With both ends included, transcribe exactly the records below from their first line to the line that contains "Within LDA, a".
============
Within LDA, PdPt3Se8 [R-3] is found to have an average volume per atom of 18.9 Å³ per atom.
Within LDA, a neutral Pt self-interstitial in vacancy-ordered double perovskite cesium platinum iodide (36-atom cell) is found to have a calculated gap between the highest occupied and lowest unoccupied levels of 0.000 eV.
A neutral Al vacancy (next to 10 Al and 2 Ti) in TiAl6 [C2/m] (56-atom cell) was studied in r2SCAN, where its mean density of states in a window of roughly ±0.4 eV centred on E_F equals 0.594 states/eV per atom.
Within PBEsol, Sr2MgIr4Sn3 [P-4m2] is found to have a mean density of states in a window of roughly ±0.4 eV centred on E_F of 0.419 states/eV per atom, a G_H of 36.11 GPa, a Young's modulus (Voigt–Reuss–Hill average) of 97.75 GPa, an elastic constant C11 of 151.7 GPa, an elastic constant C12 of 70.47 GPa and an elastic constant C13 of 100.7 GPa.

PBE predicts that TiSi2O6 in C222, No. 21 (under 4 GPa) (remark: doubtful) has a ⟨d⟩ from the Ti site to its 4 NNs of 1.800 angstrom.

PBEsol predicts that HfTiSi4N8 in Pm, No. 6 has a ⟨d⟩ from the Ti site to its 4 NNs of 1.906 angstrom.

PBE gives GeTi2O6 in C2 a ⟨d⟩ from the Ti site to its 4 NNs of 1.818 angstrom.

PBE gives TiSiN2O in P2_1, No. 4 a ⟨d⟩ from the Ti site to its 4 NNs of 1.897 angstrom.

PBE gives TiSiO4 in Cc, No. 9 a ⟨d⟩ from the Ti site to its 4 NNs of 1.816 angstrom.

crystal, symmetry, case, theory, remark, result, observed
C15 CuBe2, -, -, linear response in PBEsol, -, total EPC strength 0.17, -
HfSnO3, R-3, -, r2SCAN+rVV10, -, net spin moment 0.0 μB per atom, -
ZrI2Cl, No. 63, -, r2SCAN+rVV10, -, calculated density 4.55 g/cm^3; energy above the convex hull of competing phases 9 meV per atom; E_coh 3.99 eV atom⁻¹; DOS(EF) 0.20 per eV per atom, -
CuGaGe2P4, I-42m, -, r²SCAN, -, calculated density 4.32 g/cm^3; energy above the convex hull of competing phases 3 meV per atom; E_coh 3.74 eV atom⁻¹, -
rhombohedral BiAlO3, No. 161, -, r²SCAN, -, bulk modulus K 133 GPa, -
ZnGe2P2Se2, No. 6, -, HSE06, -, computed direct band gap 0.56 eV, -
Sr2InN, No. 63, -, rev-vdW-DF2, -, net spin moment 0.0 μB per atom, -
SmAg2In, No. 225, -, r²SCAN, 4f moments left out, net spin moment 0.0 μB per atom, -
A15 Nb3Al, No. 223, -, r²SCAN, -, calculated density 7.30 g/cm^3; energy above the convex hull of competing phases 37 meV per atom; DOS(EF) 1.66 per eV per atom, density 7.272 g/cm³ (X-ray)
ordered PdGa0.5Al0.5, No. 225, -, PBEsol, -, net spin moment 0.0 μB per atom, -
NbSiAs, No. 129, -, "PBEsol, Reuss's bound at 300 K", -, Reuss lower bound on the bulk modulus at T = 300 K from GGA-PBEsol 160 GPa, -
Na2LiSb, No. 194, -, DD-r2SCANH with spin-orbit coupling, -, computed Eg 1.6 eV, -
Sr2Cu3O5, Immm, -, "r2SCAN, from the optical spectrum", -, Drude plasma frequency 3.33 eV, -
ScNiSi, No. 62, -, r2SCAN+rVV10, -, cell volume per atom 15 Å3/atom, volume 14.81 Å³/atom (diffraction)
Cd2WS4Cl2, C222, -, HSE06, -, computed direct band gap 2.31 eV, -
ordered LuCI0.5Br0.5, No. 8, -, "r2SCAN+rVV10, for the best-conducting or the mean polarisation", -, lowest plasmon energy for the most conductive or the average polarisation 2.42 eV, -
BaBiPo2Te, P4/nmm, -, r²SCAN, -, integrated solar absorptance A_sol of an optically flat surface 35 %; plasmonic quality factor −ε1/ε2 at 633 nm 0.84; 633 nm reflectivity 67 %; visible light transmittance of a film 10 nm thick 67 %, -
PdAgCd2, No. 225, "wavelength: 633, thickness: 10", PBEsol, -, "minimum ħω_p over polarizations 8.63 eV; Ep,mid/Ep,max of the three principal plasma energies 1; 633 nm reflectivity 93 %; plasmonic quality factor −ε1/ε2 at 633 nm 7.82; lightness L* 87; redness (a*) 9", -
Al3BS6, No. 5, -, r²SCAN, -, net spin moment 0.0 μB per atom, -
Li5Al7H4, No. 166, -, r2SCAN+rVV10, -, cell volume per atom 12 Å3/atom, -
B2OS2, No. 15, -, r2SCAN+rVV10, -, cell volume per atom 18 Å3/atom, -
BAsO4, P2/c, -, r²SCAN, -, heat of formation -1.8 eV atom⁻¹, -
BeAl2S4, No. 82, -, r²SCAN, -, cell volume per atom 19 Å3/atom, -
SrZrWN3, P3m1, "wavelength: 633, thickness: 10", "PBEsol, from the optical spectrum", -, Drude plasma frequency 3.83 eV, -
============
Task output:
Within LDA, PdPt3Se8 [R-3] is found to have an average volume per atom of 18.9 Å³ per atom.
Within LDA, a neutral Pt self-interstitial in vacancy-ordered double perovskite cesium platinum iodide (36-atom cell) is found to have a calculated gap between the highest occupied and lowest unoccupied levels of 0.000 eV.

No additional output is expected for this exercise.